The above result is essential in the following discussion about implementing
SSB in the third part of this paper. We will see that, if we treat the \emph{%
Ricci scalar} $\mathcal{R}$ as a parameter and write the potential as
\begin{equation}
V_{\mathcal{R}}\left( \Phi \right) =\frac{1}{2}\left( \xi \mathcal{R}-\mu
^{2}\right) \Phi ^{2},
\end{equation}
the ``coefficient'' $\left( \xi \mathcal{R}-\mu ^{2}\right) $ can
be negative for small $\Phi ^{2}$ and positive for large $\Phi
^{2}$ in some situation.
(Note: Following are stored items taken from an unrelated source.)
Computed values

## AuLiCuPSe4 (I-4), under uniaxial strain of +1% in the [001] direction
DFT (r2SCAN) results
cell volume per atom: 22.3 Å³/atom

## Mg2SiGeP4 (I-4)
SG4 results
second-order elastic constant C13: 63.75 GPa
second-order elastic constant C33: 74.59 GPa
second-order elastic constant C44: 45.94 GPa
Poisson's ratio (Hill): 0.324
longitudinal wave velocity of the polycrystalline aggregate: 6.445 km/s
polycrystalline transverse sound velocity: 3.288 km/s

## barium zirconium oxide (BaZrO3) (P63/mmc)
hybrid DFT (HSE06) results
ΔHf: -3.36 eV/atom
measured: BaZrO3 (Pm-3m): formation enthalpy -1779.5 kJ/mol (298 K)

## tetragonal monostrontium ruthenate (I4/mcm)
hybrid DFT (HSE06) results
cell volume per atom: 11.9 Å³/atom
measured: SrRuO3 (Pnma): volume 12.08 Å³/atom (diffraction)

## AgAl2Te3I (Cm)
OFR2 results
calculated Eg^dir: 1.399 eV

## K2RbSc3Se6 (Cm)
DFT (r2SCAN) results
theoretical density: 3.991 g/cc
avg. NN distance rNN: 2.870 Å
a: 6.910 Å
b-axis length: 11.97 Å
cell length c: 8.106 Å
conventional unit-cell parameter β: 106.5 deg

## Lu6TaO12 (R-3)
MACE-MPA-0 (machine-learned potential) results
ΔHf: -3.64 eV/atom

## AgIn3As2S2 (P-4m2)
DFT (r2SCAN) results
cell volume per atom: 26.5 Å³/atom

BiGaO3 (Pmc21) by r2SCAN → average volume per atom 13 A^3/atom
trigonal NbSn3Te5 (P312) by r2SCAN+rVV10 → average volume per atom 32 A^3/atom
orthorhombic Ca3GaLaSb4 (Immm) by r2SCAN → average volume per atom 32 A^3/atom
tetragonal C3CaPd5 (P4/mmm) by r2SCAN → average volume per atom 15 A^3/atom
orthorhombic In2O6SnZn (Pcca) by r2SCAN+rVV10 → average volume per atom 12 A^3/atom
orthorhombic RuSb3Sr3 (Cmce) by r2SCAN → average volume per atom 33 A^3/atom
trigonal NO5ScY2Zr (P31m) by r2SCAN → average volume per atom 14 A^3/atom
CdGaSbSe (Pmn21) by r2SCAN+rVV10 → average volume per atom 28 A^3/atom
rhombohedral BaF11FeMn3 (R3c) by r2SCAN → average volume per atom 14 A^3/atom
tetragonal Ba4FeMnO12Ta2 (P4_2/mmc) by r2SCAN → average volume per atom 13 A^3/atom
orthorhombic Ca2La4N6Ni3 (Immm) by r2SCAN → average volume per atom 17 A^3/atom
cubic Hf4Ni5Sn4 (P-43m) by r2SCAN → average volume per atom 18 A^3/atom
orthorhombic Se5Sn2Sr (Pna2_1) by r2SCAN+rVV10 → average volume per atom 28 A^3/atom
monoclinic S5SbScSn (P2_1/m) by r2SCAN+rVV10 → average volume per atom 23 A^3/atom
monoclinic P4PtRu (P2_1) by r2SCAN+rVV10 → average volume per atom 15 A^3/atom
Sr2MoO4 (I4/mmm) by HSE06 → average volume per atom 14 A^3/atom
Rh2GeS5 (C2) by r2SCAN+rVV10 → average volume per atom 19 A^3/atom
YCoTiI7 (P-3) by r2SCAN+U+rVV10 → average volume per atom 36 A^3/atom
orthorhombic Li5N (Pmmm) by r2SCAN → average volume per atom 15 A^3/atom
monoclinic Ga2GeMgO6 (P2_1/c) by r2SCAN → average volume per atom 11 A^3/atom
orthorhombic AsF3MnPt2 (Imma) by r2SCAN+rVV10 → average volume per atom 16 A^3/atom
orthorhombic Al2GeSe6Zn (Pna2_1) by r2SCAN+rVV10 → average volume per atom 25 A^3/atom
tetragonal B2MnTa2 (P4/mbm) by r2SCAN → average volume per atom 11 A^3/atom
monoclinic N5TaY2Zn2 (Cm) by r2SCAN → average volume per atom 13 A^3/atom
Simulation summary

formula & symmetry & case & method & remark & calculated smallest direct gap [eV] \\
\hline
BaMgSe₂ & Cmcm, no. 63 & at the lattice parameters of BaMgS₂ & PBEsol & - & 1.583 \\
B5P2AsBi2 & C2 & at 20 GPa & WC & - & 1.428 \\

And hence the potential
$V_{\mathcal{R}}\left( \Phi \right) $ behaves similarly to the
well-known potential (Eq.\ (\ref{Higgs potential})) for Higgs
mechanism, and entails multiple true vacua.

To see it more specifically, let us consider a simple case.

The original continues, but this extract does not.